• [Exercise aim]
Consider the listing below. Extract exactly the lines from the line containing "bare Mo(110) &" to the line containing "Re & #194 &", both included.

--- START ---

Simulation summary

According to Stillinger-Weber (force field), Hg4CdSeS2Te2 (space group Cm) has a bulk modulus of 53 GPa.
At the PET-OMat-S (machine-learned potential) level, Al3Au5AgZr3 (space group Imm2) shows a bulk modulus of 127 GPa.
At the DFT-HSE06 level, ZnY3N (space group Pm-3m) shows a bulk modulus of 86 GPa.
At the DFT-r2SCAN level, GaIrSc2 (space group Fm-3m) shows a bulk modulus of 129 GPa.
At the DFT-PBEsol level, AlSnMg6 (space group P4/mmm) shows a bulk modulus of 46 GPa.
At the PET-OMat-S (machine-learned potential) level, CsRb3Pd2Te4 (space group C2) shows a bulk modulus of 21 GPa.
According to PET-MAD-S 1.6+D3(BJ) (machine-learned potential), Fr2S3 (space group Cmc21) has a bulk modulus of 15 GPa.
According to SevenNet-0 (machine-learned potential), NbMoGe4 (space group C2/m) has a bulk modulus of 148 GPa.
According to DFT-PBEsol, In6Cd2Sr2O12Te (space group Fmm2) has a bulk modulus of 62 GPa.
At the PBE0-1/3+SOC level, Na3H2F (space group Immm) shows a bulk modulus of 31 GPa.
At the MACE-MPA-0 (machine-learned potential) level, TaW3Si8 (space group Pmmm) shows a bulk modulus of 275 GPa.
According to MACE-MPA-0 (machine-learned potential), AlIrFeHf (space group F-43m) has a bulk modulus of 181 GPa.
According to DFT-PBEsol, Pt2Nb3Ta5 (space group Amm2) has a bulk modulus of 215 GPa.
According to MACE-MPA-0 (machine-learned potential), MgZn4SeTe4 (space group Imm2) has a bulk modulus of 45 GPa.
According to DFT-r2SCAN, α-Ga2O3 (space group R-3c) has a bulk modulus of 233 GPa. In experiments on it, the bulk modulus is 220 GPa (powder, synchrotron X-ray diffraction in a diamond-anvil cell).
According to MACE-MPA-0 (machine-learned potential), AlFeBiLaO6 (space group R3) (remark: not the ground state) has a bulk modulus of 137 GPa.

Crystal	Space group	Method	Result	measured
GeV4Se4S4	F-43m	r2SCAN	maximum sphere-projected spin moment 1.37 Bohr magnetons; total energy of the lowest non-AM ordering minus that of the lowest AM ordering -9.4 meV per magnetic atom	-
NiMnO2(OH)	Cmc2_1, orthorhombic	r2SCAN+U	maximum sphere-projected spin moment 3.30 Bohr magnetons; total energy of the lowest non-AM ordering minus that of the lowest AM ordering -14 meV per magnetic atom	-
Mg2MnSbO6	P1	r2SCAN+U	maximum sphere-projected spin moment 3.35 Bohr magnetons	-
Sr2Cu(SeO3)3	P-1	r2SCAN	maximum sphere-projected spin moment 0.68 Bohr magnetons	-
Sr3CaMn2O5S2	I-4m2, tetragonal	r2SCAN	maximum sphere-projected spin moment 3.05 Bohr magnetons; total energy of the lowest non-AM ordering minus that of the lowest AM ordering -24 meV per magnetic atom	-
EuAu2Ge2	I4/mmm	r2SCAN	maximum sphere-projected spin moment 6.83 Bohr magnetons	-
Mn7F16	R-3, rhombohedral	r2SCAN+U	maximum sphere-projected spin moment 4.16 Bohr magnetons	-
V12IrSn3	Pmmm	r2SCAN	maximum sphere-projected spin moment 1.19 Bohr magnetons	-
BaCuF4	I4/mcm, tetragonal	r2SCAN+U	maximum sphere-projected spin moment 0.78 Bohr magnetons; total energy of the lowest non-AM ordering minus that of the lowest AM ordering -0.4 meV per magnetic atom	-
YNiO3 (yttrium nickelate)	P6_3cm, hexagonal	r2SCAN+U	maximum sphere-projected spin moment 1.13 Bohr magnetons; splitting between spin-up and spin-down bands averaged over the top 1 eV of filled states 0.008 eV; avg. spin splitting (CBM to CBM + 1 eV) 0.00 eV; maximum current spin polarization 0.0 %; total energy of the lowest non-AM ordering minus that of the lowest AM ordering 0.1 meV per magnetic atom	YNiO3 (monoclinic distorted perovskite, insulating state, P21/c): ordered moment 1.4 μB (powder, for Ni)
NbCrB3	Cmcm, orthorhombic	r2SCAN	maximum sphere-projected spin moment 1.69 Bohr magnetons	-
NiPt6In	P4/mmm, tetragonal	r2SCAN	maximum sphere-projected spin moment 1.20 Bohr magnetons	-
crystal & space group & case & theory & remark & result \\
\hline
macedonite (TiPbO3) & - & substitutional silicon on the titanium site, with the pure elements as reservoirs & rev-vdW-DF2 with HSE06 band edges & not checked against measurements & formation energy with Fermi level in mid gap 2.12 eV; most stable charge with Fermi level in mid gap 0.00 e \\
HfZrO4 & P21 & Na on Zr's site, an ordered alloy & r²SCAN with HSE06 band edges + a polaron self-interaction correction & a charge may not be stable; the host's gap may be too narrow; the carriers probably lie mostly on the host's atoms & transition level above valence band (-1/-2) 1.31 eV; transition level below conduction band (-1/-2) 4.39 eV; transition level above valence band (-2/-3) 1.40 eV; transition level below conduction band (-2/-3) 4.31 eV \\
β-Si3N4 & - & silicon–silicon complex (Si_N–Si_N), charge 0, on the N site with 3 Si at 1.73 Å, atom: Si with 4 N at 1.74 to 1.76 Å, 3.6 Å from the defect & PBEsol ΔSCF on r²SCAN geometries & such values missed their lab check; the frozen core may make Si's shifts 10 to 20% too large & core-level Si 2p binding-energy shift (relative to the perfect crystal) 0.20 eV \\
the gas-phase dissociation BMe(NMe3)⁺ → B(NMe3)⁺ + CH3 & - & - & ωB97M-V//ωB97X-D3(BJ) & not checked against measurements & dissociation energy at 0 K 3.40 eV \\
amorphous SiOCN with 11% H (modelled as Si40O40N18C10H14) & - & reaction Si-O + H2 → Si-H + H-O of one molecule with one Si-O bond, at one 1.63 Å bond picked as typical, with the attacked Si bonded to 2 O, 1 N and 1 C, and the leaving O to 2 Si at an angle of 126° to the bond & r²SCAN on r²SCAN+rVV10 geometries & not checked against measurements; the glass is a bond-switching model & energy of the molecule beside the bond before it reacts (relative to the free gas and the empty glass) -0.03 eV \\
AuCu3-type YIn3 & Pm-3m & - & r²SCAN with spin–orbit coupling & not checked against measurements & squared Drude plasma energy 41.8 eV² \\
amorphous multicomponent oxide with In, Ga and Zn cations in a mole ratio of 2:1:1 & - & O atom (neighbours Ga at 1.84 Å (which has 3 O), In at 2.13 Å (6 O), In at 2.15 Å (6 O); 3.07 Å from the defect) at an O vacancy (charge 0; the missing O was bonded to 1 In, 1 Ga and 1 Zn; nearest metals Zn at 1.5 Å, Ga at 1.7 Å, In at 2.1 Å, Ga at 2.9 Å and Zn at 3.5 Å) & r²SCAN with a full core hole & such values missed their lab check; a learned potential made the glass & shift of the onset of the O K-edge absorption (relative to the same atom without the defect) -0.42 eV; shift of the centroid of the O K-edge absorption (relative to the same atom without the defect) 0.13 eV \\
Be-doped rocksalt AlN with 6.25% cation substitution and charge-compensating vacancies on 2.08% of the nitrogen sites & - & stress-free, one quasi-random Al45Be3N47 cell & r²SCAN+rVV10 & - & volume per cation site 16.35 Å³ \\
bare Mo(110) & - & GaCl3 adsorbed on a full inhibitor layer of butanethiol (bound by BuSH → C4H9S* + ½ H2; 5.9 per nm²), less one molecule per cell,, 1.54 nm² cell & r²SCAN+rVV10 & - & shortest distance from the molecule's Ga to an inhibitor's H 2.10 Å; height of the precursor's Ga above the undisturbed layer's top heavy atom 1.7 Å; net Bader charge of the adsorbed molecule -0.08 e \\
Re & #194 & In on Re's site at the I2 stacking fault on (0001) & r2SCAN & not checked against measurements; the reference site may not be converged & segregation energy (on the site nearest the fault plane, negative if bound) -0.086 eV; segregation energy (on the lowest site near the fault, negative if bound) -0.087 eV \\
amorphous In-Ga-Zn oxide (In:Ga:Zn = 5:1:3) & - & Zn atom (bonded to 4 O; 2.37 Å from the defect) at interstitial H (charge +1; as a hydroxyl; nearest metals Zn at 2.4 Å, In at 2.5 Å, In at 2.8 Å, In at 3.0 Å and In at 3.1 Å) & r2SCAN & such values missed their lab check; a learned potential made the glass & quadrupole coupling C_Q of ⁶⁷Zn 3.9 MHz; field-gradient asymmetry η 0.88 \\
ordered Ga0.125Al0.875N & #8 & chromium interstitial, an ordered alloy, in the growth that favours it most, with chemical potentials relative to the elements of -0.46 eV for Cr & r²SCAN with HSE06 band edges & a lower state may be missing; an unsure finite-size correction; not checked against measurements & formation energy with Fermi level at valence band top (charge +4) -0.15 eV; formation energy with Fermi level at valence band top (charge +3) -0.57 eV; formation energy with Fermi level at valence band top (charge +2) 1.37 eV; formation energy with Fermi level in mid gap 6.60 eV \\
vapor-phase ligand metathesis of Al(CH3)2Cl with Zn(C2H5)2 giving Al(C2H5)(CH3)Cl and Zn(C2H5)(CH3) & - & - & r²SCAN-D4//ωB97X-D3(BJ) & not checked against measurements & reaction enthalpy at 298 K -2.4 kJ/mol \\
amorphous InGaO_x (In/Ga = 3/1) & - & In atom (neighbours O at 2.12, 2.15, 2.15, 2.27 and 2.38 Å; H at 1.80 Å; nearest metal In at 3.30 Å; 1.8 Å from the defect) at interstitial H (charge -1; as H on metal; nearest metals In at 1.8 Å, In at 1.9 Å, Ga at 2.8 Å, Ga at 3.2 Å and In at 3.5 Å) & HSE06 on r²SCAN geometries & such values missed their lab check, which had only other elements; a learned potential made the glass; usually not the lowest form at this charge & quadrupole coupling C_Q of ¹¹⁵In -194 MHz; field-gradient asymmetry η 0.87 \\
wurtzite-type Ga0.75Sc0.25N with charge-balanced vacancy concentrations of 4.17% on the cation sublattice and 4.17% on the N sublattice & - & stress-free, one quasi-random Ga34Sc12N46 cell & PBEsol & not checked against measurements & electromechanical coupling kt² 2.2 % \\
the aqueous reaction H2O2 + SiH(OH)(SiH3)2 → H2O + SiH(OH)(SiH3)(OSiH3) & - & undissociated molecules at 1 mol/L in pure water, no explicit solvent & DLPNO-CCSD(T)/CBS//B3LYP-D4 plus ωB97M-V/SMD solvation & checked against only a few measurements & Gibbs energy of reaction at 25 °C -536.5 kJ/mol \\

First-principles data

With r2SCAN, we obtain for W substituting for Ru in RuB (space group P-6m2) (1 in 18) a substitution energy of 1.1 eV.
With r2SCAN, we obtain for I incorporated on the Te sublattice (I_{Te}) in TlSe-type indium monotelluride (1 in 16) (remark: doubtful) a substitution energy of 0.3 eV.
With optB88-vdW, we obtain for I incorporated on the S sublattice (I_{S}) (next to 1 Mo and 2 Nb) in ReMo2NbS8 (space group Pmm2, #25) (1 in 16) (remark: doubtful: it includes the strain energy of another functional's geometry) a substitution energy of 1.0 eV.
With HSE06, we obtain for Au incorporated on the Pt sublattice (Au_{Pt}) in In3PtY4 (space group P4/mmm, #123) (1 in 4) (remark: doubtful) a substitution energy of 0.8 eV.
Calculations on W incorporated on the Cr sublattice (W_{Cr}) in Cu3Cr4YO12 (space group Im-3, #204) (1 in 8) with optPBE-vdW (remark: doubtful: it includes the strain energy of another functional's geometry) yield a substitution energy of -1.1 eV.
Calculations on Ga incorporated on the Al sublattice (Ga_{Al}) (site 6 of 9) in Al9Cu2Pt4 (space group P3m1, #156) (1 in 27) with HSE06 yield a substitution energy of 0.4 eV.
Calculations on Cd incorporated on the Ga sublattice (Cd_{Ga}) (site 2 of 3) in Ga8NiMg2 (space group Cmmm, #65) (1 in 24) with r2SCAN+SOC (remark: doubtful: it includes the strain energy of another functional's geometry) yield a substitution energy of 0.1 eV.
With LDA, we obtain for Au incorporated on the Mg sublattice (Au_{Mg}) in CaTi2O4-type magnesium aluminate (1 in 10) (remark: doubtful: it includes the strain energy of another functional's geometry) a substitution energy of 8.4 eV.
With PET-MAD-S 1.6 (machine-learned potential), we obtain for Lu substituting for Y in YIr2GaSi (space group P4/nmm) (1 in 8) a substitution energy of 0.3 eV.
With SevenNet-l3i5 (machine-learned potential), we obtain for Br incorporated on the S sublattice (Br_{S}) in Sb2SSe2 (space group R3m, #160) (1 in 7) (remark: doubtful: it includes the strain energy of another functional's geometry) a substitution energy of -0.9 eV.
Calculations on Ru incorporated on the Ir sublattice (Ru_{Ir}) in IrTi2Si2 (space group C2/m, #12) (1 in 6) with LDA (remark: doubtful: it includes the strain energy of another functional's geometry) yield a substitution energy of 0.5 eV.
With HSE06, we obtain for Pb incorporated on the Ag sublattice (Pb_{Ag}) in SnAg2MgSe4 (space group I-42m, #121) (1 in 10) (remark: doubtful: it includes the strain energy of another functional's geometry) a substitution energy of 0.8 eV.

--- END ---

• [Result for this exercise]
bare Mo(110) & - & GaCl3 adsorbed on a full inhibitor layer of butanethiol (bound by BuSH → C4H9S* + ½ H2; 5.9 per nm²), less one molecule per cell,, 1.54 nm² cell & r²SCAN+rVV10 & - & shortest distance from the molecule's Ga to an inhibitor's H 2.10 Å; height of the precursor's Ga above the undisturbed layer's top heavy atom 1.7 Å; net Bader charge of the adsorbed molecule -0.08 e \\
Re & #194 & In on Re's site at the I2 stacking fault on (0001) & r2SCAN & not checked against measurements; the reference site may not be converged & segregation energy (on the site nearest the fault plane, negative if bound) -0.086 eV; segregation energy (on the lowest site near the fault, negative if bound) -0.087 eV \\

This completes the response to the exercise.